[FFmpeg-devel] [RFC] DXVA2 decoding and FFmpeg

Thu May 14 18:15:13 CEST 2015

On Thu, May 14, 2015 at 2:52 PM, Stefano Sabatini <stefasab at gmail.com> wrote:
> On date Thursday 2015-05-14 13:01:51 +0200, Stefano Sabatini encoded:
>> On date Tuesday 2015-05-12 15:54:17 +0200, Hendrik Leppkes encoded:
> [...]
>> > One limitation is as the manual said, it needs to be copied from the
>> > GPU to system memory. ffmpeg_dxva2.c does not implement a optimized
>> > copy function for this, it uses plain old memcpy.
>> > Intel introduced a new instruction for this in SSE4, MOVNTDQA, which
>> > is optimized for copying from USWC memory (Uncacheable Speculative
>> > Write Combining) to system memory. Using this may help speed up the
>> > process significantly, and VLC probably uses it.
>>
>> Now the question is, how would be possible to optimize GPU to CPU copy
>> to get an overall performance gain?

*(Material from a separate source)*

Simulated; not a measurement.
{"formula": "CrVSe3", "space_group": "P2_1/m", "property": "effective masses", "method": {"name": "r²SCAN without spin–orbit coupling or phonons, as the bare bands' conductivity masses, averaged over each edge's carriers at 300 K", "program": "The DFT code and BoltzTraP2 26.3.1", "known_error": "We have no test on magnets, whose masses depend strongly on the functional."}, "notes": ["A carrier's mass is the harmonic mean over directions.", "The distance to the next band is the least at one k-point, among the states within 0.1 eV of the edge.", "The moments are held in their order, which a real crystal may have lost at 300 K. Another order, even of nearly the same energy, can halve or double a heavy mass.", "The remaining notes are on the crystal's structure and ground state.", "r²SCAN can choose the wrong magnetic order, or give one to a crystal that really has none."], "caution": "Some of these results are doubtful; see the notes after them.", "values": {"electron_mass_mₑ": 1.8, "electron_masses_by_direction_mₑ": {"at 2° from [10−1]": 0.93, "along b": 2.2, "at 21° from [101]": 7.2}, "electron_density_of_states_mass_mₑ": 3.4, "effective_density_of_conduction_states_at_300_K_per_cm3": 1.6e+20, "distance_to_the_next_conduction_band_of_its_spin_eV": 0.05, "hole_mass_mₑ": 1.6, "hole_masses_by_direction_mₑ": {"along b": 1.4, "at 7° from a": 1.6, "at 7° from the normal to the ab plane": 1.9}, "hole_density_of_states_mass_mₑ": 1.3, "effective_density_of_valence_states_at_300_K_per_cm3": 3.7e+19, "distance_to_the_next_valence_band_of_its_spin_eV": 0.29}, "structure": {"cell": {"a": 6.422, "b": 3.653, "c": 8.931, "beta": 104.84}, "sites": [["Cr", "2e", 0.2342, 0.25, 0.4903], ["V", "2e", 0.3846, 0.25, 0.8588], ["Se", "2e", 0.5325, 0.25, 0.3399], ["Se", "2e", 0.7563, 0.25, 1.0027], ["Se", "2e", 0.9845, 0.25, 0.6647]], "relaxed_in": "r²SCAN", "starting_structure": "a calculated one from the Alexandria database"}, "ground_state": {"method": "r²SCAN", "program": "dft", "energy_above_hull_meV_per_atom": 17, "magnetic_order": "antiferromagnetic"}, "notes_on_the_results": {"notes": ["The gap of these bands, 0.43 eV, is well under HSE06's, 0.94, but HSE06 can overstate the gaps of such compounds, so either may be the nearer.", "The real crystal may be a metal, without these band edges.", "The magnetic cell is twice as large as the crystal's primitive cell. That folds the bands, so the next band can be the same one, brought from another wavevector.", "The remaining notes are on the crystal's structure and ground state.", "Without a U, the gap in r²SCAN of a compound with moments on an open d shell can be several times too narrow."]}, "run_times": {"this_property": ["r²SCAN single point with band energies, 7 runs (20 atoms, 216 k-points, spin-polarised): from 58 s (bands at 1 k-point) to 3.0 min (bands at 320 k-points) on 16 vCPUs (AMD EPYC), summing to 14 min.", "BoltzTraP2, band interpolation and Boltzmann transport (20 atoms, 14 bands, 546 irreducible k-points): 18 s on 4 vCPUs (AMD EPYC).", "Together these used 3.7 vCPU-hours."]}}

At least VLC seems able to get
>> better performances when using HW decoding, but I'm not sure it is
>> copying decoded data back to the CPU (indeed it may perform direct
>> rendering).
>
> Self-reply:
> commit 62107e563f979c638f9a5f58cdfd5639d9c63ac7
> Author: Laurent Aimar <fenrir at videolan.org>
> Date:   Tue Nov 17 01:09:43 2009 +0100
>
>     Improved performance when copying video surface in dxva2.
>
> That is, VLC is using optimized GPU->CPU copy when the relevant SSE2
> instructions are available.

Actually the real proper instructions are SSE4.1, using SSE2 would
only be a small advantage over memcpy.

- Hendrik